* [WORK ITEM] Exact reproduction required: the lines below from the line with "biaxial strain in" to the line with "We ran DFT (PBEsol)", both ends included, and no others.

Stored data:
DFT results

monoclinic LiYO<sub>2</sub>
functional: DFT (PBE)
lattice constant a: 6.248 Å
lattice constant b: 6.130 Å
lattice constant c: 6.347 Å
measured: a = 6.116, b = 6.189, c = 6.197 Å (structure determination, on the paper's own axes)

MgAl, (11-20)-cut slab, about 9 Å thick ({110} on the underlying cubic axes), with In for the outermost Mg
functional: DFT (PBE)
work function: 3.98 eV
| Formula | System | Theory | Remark | ¹³C Fermi contact term a [MHz] | Anisotropic ¹³C HFC A_aniso (A∥ = A_iso + 2A_aniso) [MHz] | Voronoi spin population of the atom [electrons] | N_s↑ − N_s↓ in the atom's PAW sphere [electrons] | Spin-up minus spin-down p occupation in the atom's PAW sphere [electrons] |
|---|---|---|---|---|---|---|---|---|
| 4H-SiC | Ge_Si-H_i associate, 4H polytype, charge 0, spin 1/2, on the quasi-cubic site of Si, about Cs symmetry, nucleus: C with 4 Si at 1.89 to 1.91 Å and 1 H at 2.09 Å, 2.09 Å from the atom with the most spin | HSE06 hybrid DFT | this charge is never the stable one | 19.2 | 4.72 | 0.042 | 0.003 | 0.021 |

First-principles data

When the gas-phase DEA pathway from GaF(NH2) to the fragment anion NH2⁻ and its neutral counterpart GaF is calculated with PBE0-D3(BJ)//ωB97X-D3(BJ) (remark: not checked against measurements), the thermochemical threshold energy at 0 K is 0.68 eV.
We ran r2SCAN-D4//ωB97X-D3(BJ) on the gas-phase dissociative ionization e⁻ + SnEt2Cl → SnEtCl⁺ + C2H5 + 2 e⁻ (remark: not checked against measurements) and found that its thermochemical threshold energy at 0 K is 9.08 eV.
We ran PBE0-D3(BJ)//ωB97X-D3(BJ) on the gas-phase dissociative ionization e⁻ + LaCl2(NMe2) → LaCl(NMe2)⁺ + Cl + 2 e⁻ (remark: not checked against measurements) and found that its thermochemical threshold energy at 0 K is 10.45 eV.
We ran PBE0-D3(BJ)//ωB97X-D3(BJ) on the gas-phase ion-pair formation e⁻ + SiCl3(acac) → SiCl2(acac)⁺ + Cl⁻ + e⁻ (acac: acetylacetonato) (remark: not checked against measurements) and found that its thermochemical threshold energy at 0 K is 5.39 eV.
DFT results

Formula  Space group  System  Method  Calculated VBM–CBM gap [eV]  observed
Ga4In3P5As2  R3m  -  HSE06  1.01  -
Zr3Pt2Si4  C2/m  ε_biax = +1.5% in the (010) plane, all other strains zero  revTPSS  0.00  -
Ta2SnO6  C2/c  20 GPa  PBEsol  1.48  -
TaWMoS6  Cm  +2% biaxial strain parallel to (001)  rev-vdW-DF2  0.00  -
K2InH5  P4/mmm  -  LDA  0.68  -
C20H8N2S4  P21/c  1 GPa  rVV10  1.79  -
AgAlS2  P3m1  -  HSE06  2.86  AgAlS2 (I-42d): band gap 3.19 eV (single crystal, 300 K, thermoreflectance)
Lu6O6SeS2  P-31m  -  HSE06  3.80  -
LuBiO3  R3c  -  PBEsol+D3(BJ)  2.89  -
AgC6F5  Cmcm  -  PBE0  4.88  -
Ca2NiAu3Ga4  P-4m2  +1.2% biaxial strain in the (100) plane  HISS  0.00  -
CoPt3  Pm-3m  uniaxially strained by -1% along [001]  r2SCAN  0.00  -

We ran HSE06 hybrid DFT on SnZnSeTe in P63mc and found that its computed energy gap is 1.01 eV.
When MgCu2SiSe4 in Pmn21 is calculated with HSE06 hybrid DFT, the ΔE$_{f}$ is -0.69 eV atom⁻¹.
We ran DFT (PBEsol) on Ca$_{4}$Sn$_{2}$Te$_{3}$Se$_{3}$ in No. 12 (remark: doubtful: it relaxed to a cell whose proportions differ from the given one's by over 8%) and found that its electron band mass is 0.26 m_0.
When Y$_{6}$Sb$_{3}$Te$_{2}$Se in No. 12 is calculated with LDA (VWN), the electronic DOS in a window of about ±0.4 eV centered on the Fermi energy is 0.409 states/eV per atom.
When InGaNBi in P3m1 is calculated with PET-OMAD-S (machine-learned potential), the elastic stiffness c11 is 96.96 GPa, the elastic stiffness c12 is 55.12 GPa, the elastic stiffness c13 is 25.29 GPa, the elastic stiffness c33 is 91.80 GPa and the elastic stiffness c44 is 0.08 GPa.
When AsSCl in No. 186 is calculated with r²SCAN+D3(BJ) (remark: without LO-TO splitting), the highest phonon wavenumber at q = 0 (without LO–TO splitting) is 358 1/cm.
When BaPtZn in No. 194 (uniaxial strain ε = +1% along [11$\bar{2}$0]) is calculated with r2SCAN meta-GGA, the unit-cell parameter a is 4.424 Å, the cell parameter along the c axis is 9.169 Å, the ρ$_{calc}$ is 8.431 g cm⁻³, the ⟨d$_{NN}$⟩ is 2.844 Å, the shortest bond length from Pt to its first coordination sphere is 2.562 Å and the longest center-to-vertex distance in the Pt coordination polyhedron is 2.567 Å.
When MgZnHg$_{4}$Se$_{4}$Te$_{2}$ in No. 8 is calculated with SevenNet-l3i5 (machine-learned potential), the average volume per atom is 31.0 Å^3/atom.
We ran PET-MAD-S 1.6 (machine-learned potential) on C54 RuAl$_{2}$ (at 3 GPa) and found that its average volume per atom is 13.5 Å^3/atom.
When YLuO$_{2}$H$_{2}$ in No. 115 is calculated with DD-RSH-CAM, the computed energy gap is 5.93 eV.
When Al3GaP2Sb2 in Pm is calculated with r2SCAN meta-GGA, the ΔE$_{f}$ is -0.42 eV atom⁻¹.
When CdZnSeTe in No. 156 (ε$_{biax}$ = -4.5% in the (0001) plane, all other strains zero) is calculated with DFT (PBEsol) (remark: doubtful: the gap is so narrow that the bands may be crossed or inverted), the computed energy gap is 0.10 eV.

First-principles data

formula, case, functional, remark, result
polar Pca2₁ phase of ZrO2 with 3.12 cat.% Sr and compensating vacancies on 1.56% of O sites, "uniform cation-plane-crossing switching path through Pbcm (oxygen crosses), (111) film, ε_biax = 0%, one quasirandom Zr31SrO63 cell", DFT-PBEsol, not checked against measurements, "polarisation switching barrier 132.9 meV per formula unit; ΔE between final and initial polarization states, E_final − E_initial, with dopants kept on their original sites -0.1 meV per formula unit; Psp (half the switching charge along c) 64.6 μC/cm2"
tetragonal (P42/nmc) HfO2 with Y on 6.25% of the cation sites and compensating vacancies on 1.56% of the O sites, "clamped to the polar phase's (001) plane at +3% biaxial strain, in its own lowest orientation, one quasi-random Hf30Y2O63 cell", DFT (LDA), "not checked against measurements; the tetragonal cell is distorted, and is tetragonal only on average", minimum pseudocubic lattice parameter 5.002 angstrom; middle pseudocubic lattice parameter 5.142 angstrom; largest pseudocubic lattice parameter 5.350 angstrom
bare Ru(0001), "HfCl4 adsorbed on a full inhibitor layer of benzotriazole (bound by benzotriazole → C6H5N3*; 1.9 per nm²), less one molecule per cell,, 1.57 nm² cell", transition-state theory on optB88-vdW//r2SCAN+rVV10, not checked against measurements; with estimated vibrations, "Arrhenius activation energy of molecular desorption at 250 °C 2.61 eV; log10[k_des,mol (s⁻¹)] at 150 °C -13.5; log10[k_des,mol (s⁻¹)] at 250 °C -7.5; log10[k_des,mol (s⁻¹)] at 350 °C -3.5"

* [SOLVED EXERCISE]
Ca2NiAu3Ga4  P-4m2  +1.2% biaxial strain in the (100) plane  HISS  0.00  -
CoPt3  Pm-3m  uniaxially strained by -1% along [001]  r2SCAN  0.00  -

We ran HSE06 hybrid DFT on SnZnSeTe in P63mc and found that its computed energy gap is 1.01 eV.
When MgCu2SiSe4 in Pmn21 is calculated with HSE06 hybrid DFT, the ΔE$_{f}$ is -0.69 eV atom⁻¹.
We ran DFT (PBEsol) on Ca$_{4}$Sn$_{2}$Te$_{3}$Se$_{3}$ in No. 12 (remark: doubtful: it relaxed to a cell whose proportions differ from the given one's by over 8%) and found that its electron band mass is 0.26 m_0.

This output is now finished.